● **WHAT THE TASK ASKS**
Copy out the entries that follow. Leave none out.

[[ TASK DATA, beginning ]]

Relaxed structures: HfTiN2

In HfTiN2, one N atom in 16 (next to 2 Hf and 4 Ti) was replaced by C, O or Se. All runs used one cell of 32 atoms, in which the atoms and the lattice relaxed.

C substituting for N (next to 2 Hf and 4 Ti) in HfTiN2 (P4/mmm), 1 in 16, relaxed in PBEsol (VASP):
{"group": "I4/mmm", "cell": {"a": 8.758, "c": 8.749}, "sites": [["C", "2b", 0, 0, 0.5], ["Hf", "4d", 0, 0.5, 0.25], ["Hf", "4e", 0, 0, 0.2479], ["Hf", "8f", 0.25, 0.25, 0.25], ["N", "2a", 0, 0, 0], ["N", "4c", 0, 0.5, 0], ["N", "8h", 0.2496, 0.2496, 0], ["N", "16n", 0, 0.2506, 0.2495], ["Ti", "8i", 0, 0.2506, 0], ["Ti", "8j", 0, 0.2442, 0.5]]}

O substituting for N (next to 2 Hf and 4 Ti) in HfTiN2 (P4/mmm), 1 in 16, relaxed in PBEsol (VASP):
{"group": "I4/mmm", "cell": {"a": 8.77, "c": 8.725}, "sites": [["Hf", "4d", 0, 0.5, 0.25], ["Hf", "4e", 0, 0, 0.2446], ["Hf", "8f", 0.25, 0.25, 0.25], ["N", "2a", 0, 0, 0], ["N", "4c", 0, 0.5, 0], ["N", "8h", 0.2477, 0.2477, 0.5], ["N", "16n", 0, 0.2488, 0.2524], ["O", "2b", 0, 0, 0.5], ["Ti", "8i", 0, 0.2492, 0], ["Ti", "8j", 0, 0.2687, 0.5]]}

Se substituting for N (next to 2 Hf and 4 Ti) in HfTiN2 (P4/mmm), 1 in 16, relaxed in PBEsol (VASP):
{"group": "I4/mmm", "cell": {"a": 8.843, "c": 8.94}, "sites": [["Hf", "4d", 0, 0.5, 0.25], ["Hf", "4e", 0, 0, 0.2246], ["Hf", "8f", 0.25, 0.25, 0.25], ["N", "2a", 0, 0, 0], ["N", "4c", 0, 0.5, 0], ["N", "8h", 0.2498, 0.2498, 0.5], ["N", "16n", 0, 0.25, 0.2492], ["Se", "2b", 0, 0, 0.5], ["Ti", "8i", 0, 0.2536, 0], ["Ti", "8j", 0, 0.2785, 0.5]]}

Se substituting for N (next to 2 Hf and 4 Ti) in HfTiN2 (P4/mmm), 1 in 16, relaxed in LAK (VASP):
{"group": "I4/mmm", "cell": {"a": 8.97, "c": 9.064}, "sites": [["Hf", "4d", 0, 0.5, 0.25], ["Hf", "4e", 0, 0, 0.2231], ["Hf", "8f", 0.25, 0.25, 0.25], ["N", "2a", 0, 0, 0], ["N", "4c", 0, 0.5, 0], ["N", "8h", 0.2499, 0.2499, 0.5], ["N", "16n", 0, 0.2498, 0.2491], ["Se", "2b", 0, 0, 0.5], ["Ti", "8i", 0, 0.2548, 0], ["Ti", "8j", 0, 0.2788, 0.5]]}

[[ TASK DATA, end ]]

● **RESULT OF THIS TASK**
Relaxed structures: HfTiN2

In HfTiN2, one N atom in 16 (next to 2 Hf and 4 Ti) was replaced by C, O or Se. All runs used one cell of 32 atoms, in which the atoms and the lattice relaxed.

C substituting for N (next to 2 Hf and 4 Ti) in HfTiN2 (P4/mmm), 1 in 16, relaxed in PBEsol (VASP):
{"group": "I4/mmm", "cell": {"a": 8.758, "c": 8.749}, "sites": [["C", "2b", 0, 0, 0.5], ["Hf", "4d", 0, 0.5, 0.25], ["Hf", "4e", 0, 0, 0.2479], ["Hf", "8f", 0.25, 0.25, 0.25], ["N", "2a", 0, 0, 0], ["N", "4c", 0, 0.5, 0], ["N", "8h", 0.2496, 0.2496, 0], ["N", "16n", 0, 0.2506, 0.2495], ["Ti", "8i", 0, 0.2506, 0], ["Ti", "8j", 0, 0.2442, 0.5]]}

O substituting for N (next to 2 Hf and 4 Ti) in HfTiN2 (P4/mmm), 1 in 16, relaxed in PBEsol (VASP):
{"group": "I4/mmm", "cell": {"a": 8.77, "c": 8.725}, "sites": [["Hf", "4d", 0, 0.5, 0.25], ["Hf", "4e", 0, 0, 0.2446], ["Hf", "8f", 0.25, 0.25, 0.25], ["N", "2a", 0, 0, 0], ["N", "4c", 0, 0.5, 0], ["N", "8h", 0.2477, 0.2477, 0.5], ["N", "16n", 0, 0.2488, 0.2524], ["O", "2b", 0, 0, 0.5], ["Ti", "8i", 0, 0.2492, 0], ["Ti", "8j", 0, 0.2687, 0.5]]}

Se substituting for N (next to 2 Hf and 4 Ti) in HfTiN2 (P4/mmm), 1 in 16, relaxed in PBEsol (VASP):
{"group": "I4/mmm", "cell": {"a": 8.843, "c": 8.94}, "sites": [["Hf", "4d", 0, 0.5, 0.25], ["Hf", "4e", 0, 0, 0.2246], ["Hf", "8f", 0.25, 0.25, 0.25], ["N", "2a", 0, 0, 0], ["N", "4c", 0, 0.5, 0], ["N", "8h", 0.2498, 0.2498, 0.5], ["N", "16n", 0, 0.25, 0.2492], ["Se", "2b", 0, 0, 0.5], ["Ti", "8i", 0, 0.2536, 0], ["Ti", "8j", 0, 0.2785, 0.5]]}

Se substituting for N (next to 2 Hf and 4 Ti) in HfTiN2 (P4/mmm), 1 in 16, relaxed in LAK (VASP):
{"group": "I4/mmm", "cell": {"a": 8.97, "c": 9.064}, "sites": [["Hf", "4d", 0, 0.5, 0.25], ["Hf", "4e", 0, 0, 0.2231], ["Hf", "8f", 0.25, 0.25, 0.25], ["N", "2a", 0, 0, 0], ["N", "4c", 0, 0.5, 0], ["N", "8h", 0.2499, 0.2499, 0.5], ["N", "16n", 0, 0.2498, 0.2491], ["Se", "2b", 0, 0, 0.5], ["Ti", "8i", 0, 0.2548, 0], ["Ti", "8j", 0, 0.2788, 0.5]]}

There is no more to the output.